[[ Text, beginning ]]

The Free State years are covered by Axel Klein, an admirable chronicler and unearther of Irish music and musicians. He is right to sense that something broader than a chronicle of works is needed in order to understand the music culture of the Free State. (No serious questions are asked in this volume regarding classical music in Northern Ireland.) Unfortunately, his command of sociocultural and political history is limited.8 Though, as always, he can summon up littleknown information, Klein’s explanatory powers are curbed by his general acceptance of the historically blinkered current academic orthodoxy in matters of Irish classical music history. As it happens, its foundational document (a 1990 doctorate) was composed by the above-mentioned Joseph Ryan. This was heavily drawn on for Harry White’s later and more directly influential volume, the Keeper’s Recital (1998), and has been variously elaborated on, repeated, referenced, enshrined and echoed since then. A brief summary of this orthodoxy – here, for convenience, referred to as Ryan/White – may be useful to those unfamiliar with the area, as it suffuses certain contributions to the volume and chimes with the editor’s perspective.
The absence of an infrastructure for classical music in modern Ireland; Ireland’s failure to produce composers of world stature or renown; the low presence of classical music in Irish critical discourse; and the low presence of classical music in the symbolic projection of the state and of Irish culture, at home and abroad: according to Ryan/White, these phenomena can be explained by the fact that the rise of Irish nationalism, cultural and political, polarised classical music between narrow political demands (music as reinforcement or symbol of the national cause) and a cosmopolitan European cultural form that in Ireland was damaged by its introduction through, and association with, Ascendancy and British power. The Ryan/White theory has two major attractions: it encapsulates centuries of music history in a simple binary formula, and it puts an intellectual gloss on what is a comforting victim narrative. Its credibility is enhanced by the fact that its chief exponent, Professor Harry White, has an outstanding record of achievement: founding Ireland’s first musicological society; initiating the first series of musicological books in Ireland; proposing, driving for and (with Barra Boydell and others) eventually realising the milestone publication of the Encyclopedia of Music in Ireland (EMIR); and writing numerous books and articles as well as giving Irish musicology an international profile.

[[ Text, end ]]

* _Required action_:
According to the text on Irish classical music history, in what year did the Keeper's Recital appear?

[[ Entries provided, beginning ]]

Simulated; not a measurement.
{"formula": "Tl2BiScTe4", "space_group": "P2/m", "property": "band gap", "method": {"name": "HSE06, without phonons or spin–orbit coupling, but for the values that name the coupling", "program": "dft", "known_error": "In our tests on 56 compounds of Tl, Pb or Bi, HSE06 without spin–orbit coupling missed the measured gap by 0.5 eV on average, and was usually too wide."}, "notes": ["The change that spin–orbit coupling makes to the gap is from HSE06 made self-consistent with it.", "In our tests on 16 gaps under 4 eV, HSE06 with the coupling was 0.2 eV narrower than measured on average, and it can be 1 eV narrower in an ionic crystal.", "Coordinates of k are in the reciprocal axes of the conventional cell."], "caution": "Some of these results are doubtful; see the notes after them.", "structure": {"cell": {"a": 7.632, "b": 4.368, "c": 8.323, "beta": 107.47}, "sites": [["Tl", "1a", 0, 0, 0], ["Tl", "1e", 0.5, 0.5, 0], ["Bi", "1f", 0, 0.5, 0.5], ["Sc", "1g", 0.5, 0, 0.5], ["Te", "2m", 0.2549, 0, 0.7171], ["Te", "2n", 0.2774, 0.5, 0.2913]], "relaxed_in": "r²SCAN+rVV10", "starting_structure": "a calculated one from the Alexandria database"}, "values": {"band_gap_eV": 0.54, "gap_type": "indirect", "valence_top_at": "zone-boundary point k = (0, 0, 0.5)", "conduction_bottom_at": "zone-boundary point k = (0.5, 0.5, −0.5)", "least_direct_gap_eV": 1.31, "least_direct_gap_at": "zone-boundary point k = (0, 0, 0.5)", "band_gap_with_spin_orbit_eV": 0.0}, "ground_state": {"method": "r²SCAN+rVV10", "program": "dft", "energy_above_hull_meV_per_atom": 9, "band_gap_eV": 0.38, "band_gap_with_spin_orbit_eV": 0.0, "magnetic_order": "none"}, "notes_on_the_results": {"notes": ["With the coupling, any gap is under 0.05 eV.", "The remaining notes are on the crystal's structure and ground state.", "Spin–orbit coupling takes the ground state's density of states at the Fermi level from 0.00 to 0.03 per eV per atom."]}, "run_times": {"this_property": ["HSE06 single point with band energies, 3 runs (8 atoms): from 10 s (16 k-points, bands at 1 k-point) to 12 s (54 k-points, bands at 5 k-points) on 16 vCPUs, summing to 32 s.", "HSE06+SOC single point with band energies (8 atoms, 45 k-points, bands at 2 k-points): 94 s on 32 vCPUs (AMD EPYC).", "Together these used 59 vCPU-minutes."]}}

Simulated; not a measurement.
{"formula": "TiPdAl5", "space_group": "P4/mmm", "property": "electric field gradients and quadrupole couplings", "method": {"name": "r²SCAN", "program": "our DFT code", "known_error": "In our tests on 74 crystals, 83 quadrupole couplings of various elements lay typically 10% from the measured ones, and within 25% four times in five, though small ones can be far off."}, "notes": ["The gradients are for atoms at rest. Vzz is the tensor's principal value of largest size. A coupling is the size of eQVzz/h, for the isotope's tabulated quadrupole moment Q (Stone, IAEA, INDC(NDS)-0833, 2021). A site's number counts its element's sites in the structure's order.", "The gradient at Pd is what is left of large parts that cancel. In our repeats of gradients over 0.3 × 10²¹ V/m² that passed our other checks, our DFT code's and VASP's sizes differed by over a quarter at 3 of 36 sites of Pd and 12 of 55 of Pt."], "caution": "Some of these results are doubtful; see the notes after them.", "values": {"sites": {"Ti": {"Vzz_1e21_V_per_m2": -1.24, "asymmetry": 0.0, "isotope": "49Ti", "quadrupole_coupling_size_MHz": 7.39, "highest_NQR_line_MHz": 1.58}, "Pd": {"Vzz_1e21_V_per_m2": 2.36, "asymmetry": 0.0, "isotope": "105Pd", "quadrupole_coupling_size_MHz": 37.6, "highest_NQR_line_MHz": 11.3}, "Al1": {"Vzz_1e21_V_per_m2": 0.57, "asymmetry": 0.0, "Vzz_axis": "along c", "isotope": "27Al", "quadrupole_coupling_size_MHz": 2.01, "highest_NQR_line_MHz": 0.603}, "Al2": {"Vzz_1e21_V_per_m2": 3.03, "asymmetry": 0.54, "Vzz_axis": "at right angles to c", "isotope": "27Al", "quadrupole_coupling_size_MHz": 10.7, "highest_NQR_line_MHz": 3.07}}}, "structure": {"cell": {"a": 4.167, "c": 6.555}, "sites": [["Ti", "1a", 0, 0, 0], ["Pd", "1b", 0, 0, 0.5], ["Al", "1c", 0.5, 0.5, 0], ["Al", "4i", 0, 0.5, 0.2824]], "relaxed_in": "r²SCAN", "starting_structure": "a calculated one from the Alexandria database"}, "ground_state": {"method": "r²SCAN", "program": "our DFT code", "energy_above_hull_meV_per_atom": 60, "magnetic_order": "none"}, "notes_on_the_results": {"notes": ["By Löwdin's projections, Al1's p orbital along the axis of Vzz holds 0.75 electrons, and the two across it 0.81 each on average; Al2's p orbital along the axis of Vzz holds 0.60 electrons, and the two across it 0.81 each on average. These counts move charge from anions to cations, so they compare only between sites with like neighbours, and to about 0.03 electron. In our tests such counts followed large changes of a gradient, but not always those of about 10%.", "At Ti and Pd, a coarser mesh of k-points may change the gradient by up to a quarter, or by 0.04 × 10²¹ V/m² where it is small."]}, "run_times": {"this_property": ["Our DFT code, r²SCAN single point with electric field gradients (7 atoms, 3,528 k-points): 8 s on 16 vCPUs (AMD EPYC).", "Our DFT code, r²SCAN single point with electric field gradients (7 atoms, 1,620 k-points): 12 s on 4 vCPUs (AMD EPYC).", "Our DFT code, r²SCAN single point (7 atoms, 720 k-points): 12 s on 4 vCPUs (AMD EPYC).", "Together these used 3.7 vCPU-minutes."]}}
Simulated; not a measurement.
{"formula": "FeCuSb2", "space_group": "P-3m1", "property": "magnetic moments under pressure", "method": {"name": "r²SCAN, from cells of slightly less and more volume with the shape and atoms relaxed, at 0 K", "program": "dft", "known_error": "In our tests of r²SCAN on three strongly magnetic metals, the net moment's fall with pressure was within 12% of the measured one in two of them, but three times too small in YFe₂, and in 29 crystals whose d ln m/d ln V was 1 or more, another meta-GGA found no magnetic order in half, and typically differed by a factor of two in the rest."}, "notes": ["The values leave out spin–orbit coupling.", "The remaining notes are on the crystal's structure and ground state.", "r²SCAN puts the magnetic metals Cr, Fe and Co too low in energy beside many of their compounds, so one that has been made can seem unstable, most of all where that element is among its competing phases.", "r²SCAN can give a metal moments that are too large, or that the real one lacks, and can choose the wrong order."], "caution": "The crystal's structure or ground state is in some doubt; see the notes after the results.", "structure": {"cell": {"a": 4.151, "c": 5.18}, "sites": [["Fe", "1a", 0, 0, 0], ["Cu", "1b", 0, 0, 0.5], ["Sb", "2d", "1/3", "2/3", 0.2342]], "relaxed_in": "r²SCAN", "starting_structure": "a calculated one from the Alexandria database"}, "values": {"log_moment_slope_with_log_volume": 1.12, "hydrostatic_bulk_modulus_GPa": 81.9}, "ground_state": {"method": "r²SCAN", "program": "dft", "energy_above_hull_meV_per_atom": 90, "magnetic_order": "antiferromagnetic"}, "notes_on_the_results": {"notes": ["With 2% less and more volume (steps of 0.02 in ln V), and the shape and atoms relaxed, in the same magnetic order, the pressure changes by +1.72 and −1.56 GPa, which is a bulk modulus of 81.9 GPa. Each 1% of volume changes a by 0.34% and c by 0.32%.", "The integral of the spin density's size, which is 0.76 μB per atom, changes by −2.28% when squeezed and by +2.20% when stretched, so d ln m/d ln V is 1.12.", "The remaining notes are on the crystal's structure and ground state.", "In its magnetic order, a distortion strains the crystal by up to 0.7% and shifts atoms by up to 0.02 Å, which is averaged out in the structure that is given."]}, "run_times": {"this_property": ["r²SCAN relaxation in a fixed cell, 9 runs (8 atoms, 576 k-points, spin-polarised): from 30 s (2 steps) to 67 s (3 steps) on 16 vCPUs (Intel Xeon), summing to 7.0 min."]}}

[[ Entries provided, end ]]

* _Finished task_:
1998